Green building, also known as sustainable building, is growing like weeds. “The global green building market is projected to double in size…over the next four years,” according to State of Green Business 2008, a report by Greenbiz.com.
With the promise of even bigger payouts and benefits, the green building market is also attracting impressive seed money. Global venture capital investment in clean technologies, a core component of green building, jumped 43 percent last year according to Dow Jones VentureSource.
As an economic powerhouse, green building will cross-pollinate many secondary and tertiary industries, making rain for business owners and sun for its inhabitants. For example, a research report by Clean Edge projects that Solar “will grow from a $20.3 billion industry in 2007 to $74 billion by 2017.” And a report by the American Solar Energy Society says that by 2030 the renewable energy and energy efficiency sectors could generate up to 40 million jobs and $4.5 trillion in revenue.
In addition, a report released by the Commission for Environmental Cooperation called Green Building in North America says: “In the United States, the annual cost of building-related sickness is estimated to be $60 billion. According to researchers, green building has the potential to generate an additional $200 billion annually in worker performance improvements by creating offices with better indoor environmental quality, including air and natural light.”
With much at stake and much to gain, the race to secure the sustainability leadership edge among the States is on. To maintain its competitive advantage, Oregon – a nationally recognized leader in green building – is successfully securing its frontrunner status by planning, preparing, and promoting its green future. Oregon’s 2008 Policy Initiative and Playbook lays it all out: “Economies built on sustainability…will better navigate emerging constraints in resources and regulation by reducing their environmental footprint, making better use of raw material, producing products more efficiently, and reducing costs and improving margins.”
But, more importantly, Oregon is executing on its plan to lock down the green edge. A big part of that plan is ensuring that there’s enough skilled labor to support its rapidly growing green industry. So Oregon, like other states around the country, offers green certificate programs at its colleges and universities – some in conjunction with the Cascadia Sustainability Academy.
This week, I begin a nine-month certification program to become a “National Sustainable Building Advisor.” As a seasoned marketing communications professional, why would I want to become certified in sustainable building?
I’m passionate about sustainability and its power to stimulate local-to-global markets, and positively impact professional and personal lives.
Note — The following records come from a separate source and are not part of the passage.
Relaxed structures: RbPtO6I

Films of RbPtO6I with (11-20) faces were cut to different thicknesses. Each has the bulk's composition, and bare surfaces. Indices refer to the conventional cell of the ordered crystal (P312). The in-plane lattice was held at the bulk's, and all atoms relaxed.

RbPtO6I (P312), relaxed in r2SCAN+D3(BJ):
{"group": "P312", "cell": {"a": 5.178, "c": 6.337}, "sites": [["I", "1f", "2/3", "1/3", 0.5], ["O", "6l", 0.3758, 0.0146, 0.6686], ["Pt", "1d", "1/3", "2/3", 0.5], ["Rb", "1a", 0, 0, 0]]}

The (11-20) surface of RbPtO6I (P312), 5.2 Å film, relaxed in HSE06:
18
Lattice="6.4453 0 0 0 8.9469 0 0 0 17.5953" pbc="T T F"
O 5.188 6.44 6.479
O 4.076 2.634 6.764
I 3.824 7.454 6.981
O 4.809 0.115 7.182
O 2.311 0.211 7.67
Rb 6.31 4.21 7.763
Pt 3.573 1.462 7.988
O 2.132 6.034 7.962
O 2.316 2.754 8.761
O 4.129 7.228 8.834
O 4.314 1.561 9.634
Pt 2.873 5.935 9.608
Rb 0.135 8.683 9.832
O 4.134 4.684 9.925
O 1.636 4.589 10.414
I 2.621 2.981 10.615
O 2.369 7.107 10.831
O 1.257 1.966 11.117

The (11-20) surface of RbPtO6I (P312), 5.2 Å film, relaxed in PBEsol:
18
Lattice="6.3596 0 0 0 9.0033 0 0 0 17.5953" pbc="T T F"
O 5.236 6.491 6.503
O 4.103 2.648 6.8
I 3.825 7.504 6.97
O 4.843 0.129 7.256
O 2.315 0.175 7.652
Rb 6.214 4.256 7.828
O 2.132 6.091 7.89
Pt 3.552 1.463 8.017
O 2.246 2.753 8.722
O 4.114 7.255 8.873
Pt 2.808 5.965 9.579
O 4.227 1.589 9.706
Rb 0.146 8.758 9.767
O 4.044 4.677 9.944
O 1.517 4.631 10.339
I 2.534 3.003 10.625
O 2.256 7.149 10.795
O 1.123 1.99 11.092

The (11-20) surface of RbPtO6I (P312), 5.2 Å film, relaxed in r2SCAN:
18
Lattice="6.4085 0 0 0 8.9869 0 0 0 17.5953" pbc="T T F"
O 5.267 6.496 6.487
O 4.071 2.66 6.791
I 3.859 7.489 6.955
O 4.843 0.13 7.213
O 2.319 0.177 7.667
Rb 6.247 4.23 7.852
O 2.121 6.068 7.92
Pt 3.562 1.463 8.01
O 2.261 2.742 8.76
O 4.147 7.235 8.835
Pt 2.847 5.956 9.585
O 4.287 1.575 9.675
Rb 0.161 8.723 9.743
O 4.089 4.671 9.928
O 1.566 4.623 10.382
I 2.55 2.995 10.64
O 2.337 7.153 10.804
O 1.141 2.003 11.109

The (11-20) surface of RbPtO6I (P312), 5.2 Å film, relaxed in r2SCAN+D3(BJ):
18
Lattice="6.3369 0 0 0 8.9684 0 0 0 17.5953" pbc="T T F"
O 5.237 6.5 6.444
O 3.984 2.663 6.797
I 3.827 7.477 6.939
O 4.798 0.143 7.207
O 2.279 0.155 7.686
Rb 6.177 4.22 7.821
O 2.091 6.06 7.918
Pt 3.507 1.457 8.019
O 2.196 2.714 8.783
O 4.141 7.199 8.812
Pt 2.83 5.941 9.576
O 4.245 1.576 9.677
Rb 0.16 8.705 9.774
O 4.058 4.639 9.909
O 1.539 4.627 10.388
I 2.51 2.993 10.656
O 2.353 7.148 10.798
O 1.1 2.016 11.151

The (11-20) surface of RbPtO6I (P312), 7.8 Å film, relaxed in HSE06:
27
Lattice="6.4453 0 0 0 8.9469 0 0 0 20.1945" pbc="T T F"
O 2.948 2.35 6.216
O 4.669 6.229 6.691
O 4.185 0.047 6.915
I 3.308 7.23 7.24
Rb 0.099 4.415 7.284
Pt 3.067 1.421 7.699
O 1.829 0.162 7.939
O 2.18 6.111 8.415
O 2.015 2.85 8.717
O 4.071 7.519 9.012
O 4.263 1.853 9.07
O 4.222 4.517 9.29
I 3.223 3.199 10.097
Pt 3.223 6.114 10.097
Rb 0 8.638 10.097
O 2.224 4.517 10.904
O 2.182 1.853 11.125
O 2.374 7.519 11.183
O 4.431 2.85 11.477
O 4.265 6.111 11.78
O 4.616 0.162 12.255
Pt 3.379 1.421 12.495
Rb 6.347 4.415 12.911
I 3.138 7.23 12.954
O 2.26 0.047 13.28
O 1.776 6.229 13.504
O 3.497 2.35 13.978

The (11-20) surface of RbPtO6I (P312), 7.8 Å film, relaxed in PBEsol:
27
Lattice="6.3596 0 0 0 9.0033 0 0 0 20.1945" pbc="T T F"
O 2.657 2.33 6.115
O 4.613 6.315 6.635
O 4.321 0.083 6.94
I 3.265 7.339 7.262
Rb 0.064 4.49 7.419
Pt 3.163 1.473 7.566
O 2.256 0.069 8.377
O 2.153 6.148 8.399
O 2.031 2.873 8.606
O 4.302 1.864 9.104
O 4.174 7.426 9.071
O 4.216 4.532 9.338
I 3.18 3.139 10.097
Pt 3.18 6.101 10.097
Rb 0 8.914 10.097
O 2.144 4.532 10.856
O 2.057 1.864 11.09
O 2.185 7.426 11.123
O 4.328 2.873 11.589
O 4.103 0.069 11.817
O 4.207 6.148 11.795
Pt 3.197 1.473 12.629
Rb 6.296 4.49 12.775
I 3.095 7.339 12.933
O 2.038 0.083 13.254
O 1.747 6.315 13.56
O 3.702 2.33 14.08

The (11-20) surface of RbPtO6I (P312), 7.8 Å film, relaxed in r2SCAN:
27
Lattice="6.4085 0 0 0 8.9869 0 0 0 20.1945" pbc="T T F"
O 2.859 2.386 6.205
O 4.634 6.264 6.682
O 4.139 0.053 6.867
I 3.245 7.261 7.21
Rb 0.069 4.399 7.288
Pt 3.025 1.426 7.684
O 1.801 0.134 7.945
O 2.116 6.149 8.429
O 1.961 2.851 8.728
O 4.255 1.863 9.033
O 4.036 7.577 9.001
O 4.197 4.55 9.263
I 3.204 3.223 10.097
Pt 3.204 6.162 10.097
Rb 0 8.635 10.097
O 2.211 4.55 10.931
O 2.154 1.863 11.161
O 2.372 7.577 11.194
O 4.448 2.851 11.467
O 4.293 6.149 11.766
O 4.607 0.134 12.25
Pt 3.383 1.426 12.511
Rb 6.34 4.399 12.906
I 3.164 7.261 12.984
O 2.269 0.053 13.328
O 1.775 6.264 13.513
O 3.55 2.386 13.99

The (11-20) surface of RbPtO6I (P312), 7.8 Å film, relaxed in r2SCAN+D3(BJ):
27
Lattice="6.3369 0 0 0 8.9684 0 0 0 20.1945" pbc="T T F"
O 2.866 2.397 6.209
O 4.587 6.242 6.685
O 4.11 0.048 6.865
I 3.202 7.245 7.209
Rb 0.06 4.36 7.275
Pt 3.002 1.425 7.682
O 1.763 0.143 7.924
O 2.075 6.138 8.432
O 1.933 2.847 8.723
O 4.223 1.853 9.043
O 3.993 7.569 8.998
O 4.162 4.541 9.264
I 3.168 3.217 10.097
Pt 3.168 6.153 10.097
Rb 0 8.634 10.097
O 2.174 4.541 10.93
O 2.114 1.853 11.152
O 2.344 7.569 11.196
O 4.404 2.847 11.471
O 4.262 6.138 11.762
O 4.574 0.143 12.271
Pt 3.335 1.425 12.512
Rb 6.277 4.36 12.92
I 3.135 7.245 12.985
O 2.227 0.048 13.329
O 1.749 6.242 13.51
O 3.471 2.397 13.986

The (11-20) surface of RbPtO6I (P312), 10.4 Å film, relaxed in HSE06:
36
Lattice="6.4453 0 0 0 8.9469 0 0 0 22.7936" pbc="T T F"
O 3.312 2.346 6.269
O 4.811 6.218 6.709
O 4.404 0.007 7.018
I 3.44 7.224 7.214
Rb 0.1 4.304 7.375
Pt 3.269 1.414 7.754
O 1.993 0.175 7.865
O 2.251 6.015 8.294
O 2.151 2.827 8.675
O 4.074 7.454 9.03
O 4.381 1.86 9.194
O 4.235 4.484 9.424
Rb 6.427 8.848 9.851
Pt 3.151 6.048 10.032
I 3.196 3.12 10.21
O 2.132 4.5 10.844
O 2.24 1.762 11.054
O 2.121 7.443 11.068
O 4.324 2.969 11.726
O 4.205 6.236 11.739
O 4.314 0.026 11.95
I 3.25 7.593 12.583
Pt 3.294 1.575 12.762
Rb 0.019 4.374 12.942
O 2.211 0.01 13.369
O 2.064 6.333 13.599
O 2.372 2.981 13.764
O 4.294 7.3 14.119
O 4.195 1.542 14.499
O 4.452 4.648 14.928
Pt 3.177 5.888 15.04
Rb 6.346 8.778 15.419
I 3.005 2.751 15.579
O 2.041 4.481 15.776
O 1.634 1.745 16.084
O 3.134 6.819 16.525

The (11-20) surface of RbPtO6I (P312), 10.4 Å film, relaxed in PBEsol:
36
Lattice="6.3596 0 0 0 9.0033 0 0 0 22.7936" pbc="T T F"
O 3.137 2.359 6.235
O 4.782 6.282 6.655
O 4.357 0.026 6.967
I 3.369 7.275 7.164
Rb 0.069 4.345 7.408
Pt 3.199 1.407 7.729
O 1.975 0.088 7.88
O 2.166 6.059 8.282
O 2.042 2.791 8.669
O 4.038 7.5 9.021
O 4.357 1.881 9.121
O 4.167 4.54 9.376
Rb 6.331 8.913 9.832
Pt 3.093 6.099 10.012
I 3.127 3.145 10.208
O 2.046 4.564 10.833
O 2.072 7.5 11.025
O 2.183 1.754 11.099
O 4.177 6.256 11.695
O 4.288 2.998 11.768
O 4.313 0.062 11.961
I 3.232 7.647 12.586
Pt 3.267 1.598 12.781
Rb 0.029 4.412 12.961
O 2.193 0.038 13.418
O 2.002 6.383 13.673
O 2.321 2.998 13.773
O 4.318 7.292 14.125
O 4.193 1.557 14.511
O 4.385 4.589 14.913
Pt 3.16 5.909 15.064
Rb 6.29 8.846 15.385
I 2.991 2.774 15.63
O 2.003 4.528 15.827
O 1.578 1.78 16.139
O 3.223 6.861 16.559

The (11-20) surface of RbPtO6I (P312), 10.4 Å film, relaxed in r2SCAN:
36
Lattice="6.4085 0 0 0 8.9869 0 0 0 22.7936" pbc="T T F"
O 3.28 2.381 6.254
O 4.798 6.25 6.701
O 4.395 0.01 6.986
I 3.4 7.256 7.177
Rb 0.053 4.276 7.396
Pt 3.251 1.416 7.737
O 1.975 0.151 7.843
O 2.19 6.05 8.279
O 2.104 2.823 8.671
O 4.04 7.502 9.02
O 4.378 1.869 9.174
O 4.2 4.515 9.394
Rb 6.387 8.88 9.828
Pt 3.113 6.087 10.019
I 3.162 3.14 10.209
O 2.085 4.528 10.846
O 2.216 1.762 11.071
O 2.09 7.493 11.059
O 4.318 2.999 11.734
O 4.193 6.256 11.723
O 4.323 0.034 11.947
I 3.247 7.634 12.585
Pt 3.295 1.594 12.774
Rb 0.021 4.387 12.966
O 2.208 0.022 13.399
O 2.031 6.363 13.62
O 2.369 3.009 13.774
O 4.304 7.317 14.123
O 4.218 1.557 14.514
O 4.433 4.644 14.951
Pt 3.158 5.909 15.056
Rb 6.356 8.769 15.397
I 3.009 2.762 15.617
O 2.013 4.503 15.807
O 1.611 1.756 16.093
O 3.129 6.874 16.54

The (11-20) surface of RbPtO6I (P312), 10.4 Å film, relaxed in r2SCAN+D3(BJ):
36
Lattice="6.3369 0 0 0 8.9684 0 0 0 22.7936" pbc="T T F"
O 3.253 2.392 6.264
O 4.749 6.233 6.704
O 4.353 0.01 6.982
I 3.352 7.24 7.176
Rb 0.032 4.233 7.387
Pt 3.214 1.415 7.739
O 1.933 0.154 7.833
O 2.144 6.038 8.282
O 2.064 2.815 8.678
O 3.991 7.494 9.018
O 4.338 1.865 9.178
O 4.159 4.507 9.392
Rb 6.318 8.868 9.84
Pt 3.073 6.077 10.018
I 3.123 3.134 10.212
O 2.049 4.52 10.85
O 2.179 1.758 11.076
O 2.053 7.479 11.063
O 4.284 2.995 11.731
O 4.158 6.242 11.717
O 4.288 0.036 11.943
I 3.213 7.618 12.582
Pt 3.264 1.592 12.775
Rb 0.019 4.384 12.953
O 2.178 0.023 13.401
O 1.998 6.349 13.615
O 2.346 3.01 13.776
O 4.273 7.299 14.116
O 4.193 1.554 14.511
O 4.404 4.639 14.961
Pt 3.123 5.899 15.054
Rb 6.305 8.718 15.407
I 2.985 2.756 15.618
O 1.984 4.494 15.811
O 1.588 1.749 16.089
O 3.084 6.876 16.53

For me, I believe that obtaining a green certificate will complement not only my career but also my retirement – particularly when I build my own sustainable home one day.
The grass really is looking greener on the other side.
NOTE: Here’s more information about the National Sustainable Building Advisor program and its intent: “To build a community of Sustainable Building Advisors who can confidently and knowledgeably promote sustainable building to the industry and the public.”